Denmark: GDP accelerates in Q1 but domestic demand remains weak
June 30, 2017
Revised data confirmed that Denmark’s economy started the year on a slightly stronger note than it finished the previous year: GDP grew 0.6% in Q1 over the previous quarter when adjusted for price and seasonality, marginally above Q4’s 0.5% growth. Q1’s reading is the highest in six months and came on the back of an upswing in government consumption. In annual terms, GDP rose 3.6%, up from 2.9% in the previous quarter, and marks the best result in over 10 years.
On the domestic side of the economy, public consumption recorded a rebound in the first quarter, increasing from Q4’s 0.5% contraction to a 0.8% expansion in Q1. Private consumption, however, decelerated: it grew 0.7% compared to Q4’s 1.4%, a rather weak performance. Meanwhile, fixed investment contracted 2.0% in Q1, contrasting Q4’s 1.1% increase, and recorded the worst reading in more than seven years. Lower investments in machinery and equipment offset a strong increase in residential investments, as the real estate market booms.

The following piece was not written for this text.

Calculated properties

Calculations on Ca2GaMoO6 in P21/c, no. 14 with r2SCAN+U yield an elastic constant (C11) of 276 GPa, an elastic constant (C12) of 131 GPa, an elastic constant (C13) of 118 GPa, an elastic constant (C22) of 286 GPa, an elastic constant (C23) of 129 GPa and an elastic constant (C33) of 301 GPa.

On the external side of the economy, both exports and imports of goods and services had a significantly weak first quarter. Exports of goods and services dropped minus 0.9%, the largest contraction in more than four years and contrasting Q4’s revised 4.4% expansion (previously reported: +4.1% qoq). Imports also deteriorated markedly from Q4’s 3.6% expansion (previously reported: +3.7% qoq) to a 1.8% fall in Q1, which marks the worst result in more than seven years.